Turning now to the present case, this Court finds that Bullington should be applied retroactively to Petitioner Leggins. The Supreme Court’s holding in Robinson v. Neil is controlling and distinguishes double jeopardy cases from cases involving procedural protections such as Linkletter, supra, or United States v. Johnson, supra, cf. Vol. IB Moore’s Federal Practice, p. 82. Moving a step further, to apply the Stovall and Linkletter factors, two of the three factors to consider (purpose of the rule and prejudice to the state) are clearly in favor of retroactivity. The State is not prejudiced because it has had its opportunity to convict and failed. Without retroactivity the purpose of a rule designed to prevent a second trial is meaningless. The issue of reliance is at least partially in the State’s favor. However, reliance is a minor factor in double jeopardy cases under Robinson. See Bullard, 665 F.2d at p. 1364, N. 33. The Court takes further note of Occhino v. United States, 686 F.2d 1302 (8th Cir.1982) and Wycoff v. Menke, 773 F.2d 983 (8th Cir.1985), which deals with retroactivity of new rulings concerning the statute of limitations in suits brought under 42 U.S.C. § 1983. These cases also apply a balancing test to determine retroactive application (but use different factors because they are civil rather than criminal in nature) and hold that a rule should have retroactive *901application when the majority of the factors to consider favor retroactivity.

The Court finds the discussion of retroac-tivity set forth in Bullard to be persuasive and implicitly adopted in Nelson. Reading Nelson, Bullard, Stovall, and Robinson together, this Court holds that Bullington is to be retroactively applied, and holds further that the criteria set forth in United States v.

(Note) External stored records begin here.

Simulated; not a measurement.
{"formula": "KBCF6", "space_group": "P2_1/c", "property": "elastic stiffness", "method": {"name": "r²SCAN, from the stresses under strains of about 1% with the atoms relaxed, at 0 K", "program": "dft", "known_error": "In our tests of r²SCAN on semiconductors and insulators without moments, the bulk modulus was typically 6% from the measured one (167 crystals), and the shear modulus 4%, mostly too high (57)."}, "notes": ["The constants are the independent ones, in Voigt's notation, with x along a and y in the plane of a and b.", "The first three moduli are a polycrystal's, as Hill's means of Reuss's and Voigt's bounds, and they give the sound speeds and the Debye temperature. The hydrostatic bulk modulus is a single crystal's, in the limit of zero pressure. The minimum conductivity is Cahill's estimate of what vibrations alone would carry in the same solid fully disordered, at high temperature, and isn't the crystal's.", "An elastically stable crystal can still have unstable vibrations.", "The remaining notes are on the crystal's structure and ground state.", "The gap of a halide in r²SCAN is typically 25 to 35% too narrow, by our tests."], "structure": {"cell": {"a": 4.776, "b": 16.272, "c": 6.283, "beta": 102.85}, "sites": [["K", "4e", 0.1891, 0.1547, 0.226], ["B", "4e", 0.2769, 0.6618, 0.8431], ["C", "4e", 0.3844, 0.5814, 0.7266], ["F", "4e", 0.0298, 0.6946, 0.7057], ["F", "4e", 0.1983, 0.5168, 0.7066], ["F", "4e", 0.2206, 0.6379, 0.0441], ["F", "4e", 0.3581, 0.0522, 0.6653], ["F", "4e", 0.4118, 0.5969, 0.517], ["F", "4e", 0.5029, 0.2209, 0.6169]], "relaxed_in": "r²SCAN", "starting_structure": "a measured one from the Crystallography Open Database"}, "values": {"bulk_modulus_GPa": 18.6, "shear_modulus_GPa": 8.2, "young_modulus_GPa": 21.3, "poisson_ratio": 0.31, "elastically_stable": true, "elastic_constants_GPa": {"C11": 31.2, "C12": 8.7, "C13": 13.8, "C22": 38.3, "C23": 9.3, "C33": 36.4, "C44": 7.5, "C55": 10.5, "C66": 3.7, "C15": -5.0, "C25": -2.2, "C35": 2.2, "C46": -0.8}, "density_g_per_cm3": 2.45, "hydrostatic_bulk_modulus_GPa": 18.3, "bulk_modulus_bounds_GPa": [18.3, 18.8], "shear_modulus_bounds_GPa": [7.0, 9.3], "universal_anisotropy_index": 1.6, "bulk_over_shear_modulus": 2.28, "young_moduli_along_x_y_z_GPa": [22.3, 34.6, 27.3], "linear_compressibilities_along_x_y_z_per_TPa": [22.9, 18.3, 13.4], "longitudinal_sound_speed_km_per_s": 3.46, "transverse_sound_speed_km_per_s": 1.82, "mean_sound_speed_km_per_s": 2.04, "debye_temperature_K": 257, "minimum_lattice_thermal_conductivity_W_per_m_K": 0.71}, "ground_state": {"method": "r²SCAN", "program": "dft", "energy_above_hull_meV_per_atom": 219, "magnetic_order": "none"}, "run_times": {"this_property": ["r²SCAN relaxation in a fixed cell for the elastic constants, 9 runs (36 atoms, 40 k-points): from 21 s to 81 s (both of those: 6 steps) on 16 vCPUs, summing to 6.5 min."]}}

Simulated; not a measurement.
{"formula": "EuPd2Si2", "space_group": "I4/mmm", "property": "surface energy and work function", "of": {"face": "(1 0 1)", "termination": "half a plane of Eu, with Pd at 0.97 Å beneath it as cut"}, "method": {"name": "r²SCAN on a slab", "program": "dft", "known_error": "In our r²SCAN tests on four faces of Fe and Ni, work functions were 0.25 to 1.0 eV too low, and Fe's mean surface energy matched measurement; other magnets' are untested."}, "notes": ["The slab was started in the crystal's magnetic order, and no other was tried at the face.", "The surface stress is rough: in our test on one face of a metal, it went from 0.8 to 1.9 N/m with the mesh and the thickness.", "The moments are sizes, for each element's outermost atoms, however deep those lie. Each is within a sphere whose radius is about 0.4 of its atom's shortest bond, so a change in that bond at the face changes the value by that alone.", "The cut leaves half of one plane on each side, and a face that ends in a whole plane can have very different values.", "The slab is bare and stoichiometric. A learned potential (PET-OMat) chose its cut and starting positions, from which r²SCAN relaxed it. A reconstruction may have been missed, and no other thickness was tried.", "The remaining notes are on the crystal's structure and ground state.", "r²SCAN puts Eu's filled 4f levels too high, which narrows the gap of a compound of divalent Eu or closes it, and its volume can be 5% too small. It also binds trivalent Eu too weakly, by about 0.6 eV for each Eu atom beyond its usual error, in our test against measurement.", "r²SCAN can choose the wrong magnetic order in a metal."], "caution": "The crystal's structure or ground state is in some doubt; see the notes after the results.", "values": {"surface_energy_J_per_m2": 1.3, "work_function_eV": 2.64, "tensile_surface_stress_averaged_over_directions_N_per_m": 1.0, "outer_atoms_move_out_from_slab_middle_A": {"Eu": -0.11}, "moment_within_spheres_of_topmost_atoms_μB": {"Eu": 6.88}, "their_moment_within_spheres_in_the_crystal_μB": {"Eu": 6.72}}, "structure": {"cell": {"a": 4.231, "c": 9.941}, "sites": [["Eu", "2a", 0, 0, 0], ["Pd", "4d", 0, 0.5, 0.25], ["Si", "4e", 0, 0, 0.3781]], "relaxed_in": "r²SCAN", "starting_structure": "a calculated one from the Materials Project", "slab": {"atoms": 30, "thickness_A": 11.7, "surface_cell": {"a": 5.8, "b": 8.34, "gamma": 109.0}}}, "ground_state": {"method": "r²SCAN", "program": "dft", "energy_above_hull_meV_per_atom": 0, "magnetic_order": "antiferromagnetic"}, "notes_on_the_results": {"notes": ["The cut breaks 17.5 Eu–Pd (3.26 Å), 17.5 Eu–Si (3.22 to 3.23 Å), 8.8 Pd–Pd (2.99 Å) and 8.8 Pd–Si (2.47 Å) bonds per nm², for the two new faces together.", "Another cut of this face gives 1.35 J/m², as the mean of its two sides.", "The remaining notes are on the crystal's structure and ground state.", "Learned potentials relaxed some other structures of this formula and put them higher, and DFT didn't calculate them, so one may still be lower."]}, "run_times": {"this_property": ["The learned potential PET-OMat, first guess at the structure, which DFT may not use (10 atoms): 11 s on 4 vCPUs (Intel Xeon).", "The learned potential PET-OMat, screening and relaxations of candidate slabs, 4 runs: from 65 s (at most 96 atoms, 1 face) to 3.9 min (at most 96 atoms, 12 faces) on 16 vCPUs (AMD EPYC), summing to 7.9 min.", "r²SCAN relaxation in a fixed cell, 5 runs (spin-polarised, cell with vacuum): from 1.8 min (30 atoms, 35 k-points, 4 steps) to 6.2 min (60 atoms, 25 k-points, 4 steps) on 16 vCPUs, summing to 17 min.", "r²SCAN single point, 9 runs (spin-polarised): from 37 s (10 atoms, 1,400 k-points) to 6.9 min (60 atoms, 49 k-points, cell with vacuum) on 16 vCPUs, summing to 29 min.", "Together these used 14 vCPU-hours.", "These runs were for 5 cuts of its faces together."]}}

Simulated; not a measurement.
{"formula": "NbCr2", "space_group": "Fd-3m", "property": "an error bar on a formation energy", "method": {"name": "BEEF-vdW's ensemble, starting from the crystal as relaxed in r²SCAN", "program": "VASP 6.6.1", "settings": {"compare": "elements"}, "run_in": "BEEF-vdW", "as_run": ["Energies in BEEF-vdW, by VASP. Each spread is one standard deviation over its ensemble of functionals, with the structures and densities held.", "The crystal was relaxed again in BEEF-vdW, without spin, as its ground state had no moments, and its volume grew by 1.8%."], "by_quantity": ["formation energy: BEEF-vdW, with its ensemble's spread"], "in_general": "The crystal, its elements and competing phases are relaxed in BEEF-vdW, which has an ensemble of variants (Wellendorff et al., 2012). All variants are GGAs with the same dispersion, so their spread misses shared errors. Of our 124 nonmagnetic compounds, 65% had a measured enthalpy within one spread. BEEF-vdW's formation enthalpies averaged 0.18 eV per atom too shallow for insulators, 0.12 for carbides, nitrides and borides, and about right for intermetallics. VASP gives the energies, their parts, forces and stresses, and ASE makes the ensemble's members from the parts. Our own scripts step the structures to their minima, take differences between phases, and work out the members' spread and shares."}, "notes": ["Energies in BEEF-vdW, by VASP. Each spread is one standard deviation over its ensemble of functionals, with the structures and densities held.", "It wasn't set against any competing phase."], "values": {"formation_energy_in_BEEF-vdW_in_eV_per_atom": -0.014, "spread_of_the_formation_energy_over_BEEF-vdW's_ensemble_in_eV_per_atom": 0.082}, "structure": {"origin_choice": 2, "cell": {"a": 6.914}, "sites": [["Nb", "8a", 0.125, 0.125, 0.125], ["Cr", "16d", 0.5, 0.5, 0.5]], "relaxed_in": "r²SCAN", "starting_structure": "a measured one from the Crystallography Open Database"}, "notes_on_the_results": {"notes": ["The crystal was relaxed again in BEEF-vdW, without spin, as its ground state had no moments, and its volume grew by 1.8%.", "Formation energy: −0.014 eV per atom, with a spread of 0.082, from bcc Nb (space group Im-3m) and antiferromagnetic bcc Cr (space group Im-3m)."], "on_the_method": {"uncertainty_of_the_calculation": {"formation energy": "0.08 eV per atom"}}}, "run_times": {"this_calculation": ["VASP, BEEF-vdW single point, 2 runs (6 atoms): 18 s (4×4×4 k-mesh, light settings) and 78 s (8×8×8 k-mesh) on 16 vCPUs.", "The learned potential PET-OMat, finite-difference Hessian to precondition DFT's relaxation (6 atoms): 10 s on 4 vCPUs (AMD EPYC).", "VASP, BEEF-vdW relaxation (6 atoms, 6×6×6 k-mesh, 3 steps): 3.8 min on 16 vCPUs (AMD EPYC).", "VASP, BEEF-vdW single point with its error ensemble, 3 runs: from 22 s (1 atom, 19×19×19 k-mesh) to 56 s (6 atoms, 8×8×8 k-mesh) on 16 vCPUs, summing to 1.9 min.", "Together these used 2.0 vCPU-hours."]}}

Johnson is limited to Fourth Amendment procedural cases.

CONCLUSION

The Petitioner’s request for a writ of habeas corpus is granted. The State is hereby ordered to resentence Petitioner to a term of 10 years to run beginning at the time of the Arkansas Supreme Court’s order of reversal in Leggins I on December 3, 1979. The Petitioner’s present sentence to two life terms is hereby vacated.

IT IS, THEREFORE ORDERED that the Petitioner be resentenced to a term of 10 years, as outlined above and previously ordered by the Arkansas Supreme Court, within sixty (60) days, or be retried by the State and sentenced for the two robberies.

IT IS FURTHER ORDERED that if the State fails to so resentence or retry the Petitioner within said period of time, Petitioner shall be released and freed from custody.

IT IS SO ORDERED.

. Ark.Stat.Ann. § 41-1001 (Repl.1977) provided that a person who had previously been convicted of more than one (1) felony could be sentenced to an extended term of imprisonment, as a habitual offender, upon his conviction of a third felony.

. The cause and prejudice standard set forth in Sykes, supra, and Engle, supra, is more demanding than the "deliberate bypass” described in Fay v. Noia, 372 U.S. 391, 83 S.Ct. 822, 9.L.Ed.2d 837 (1963). See Engle, 456 U.S. at p. 130, N. 36, 102 S.Ct. at p. 1573, N. 36.

. Arkansas Rules of Criminal Procedure, Rule 37 (Repl.1977).

. The Honorable John F. Forster, Jr., U.S. Magistrate. Eastern District of Arkansas.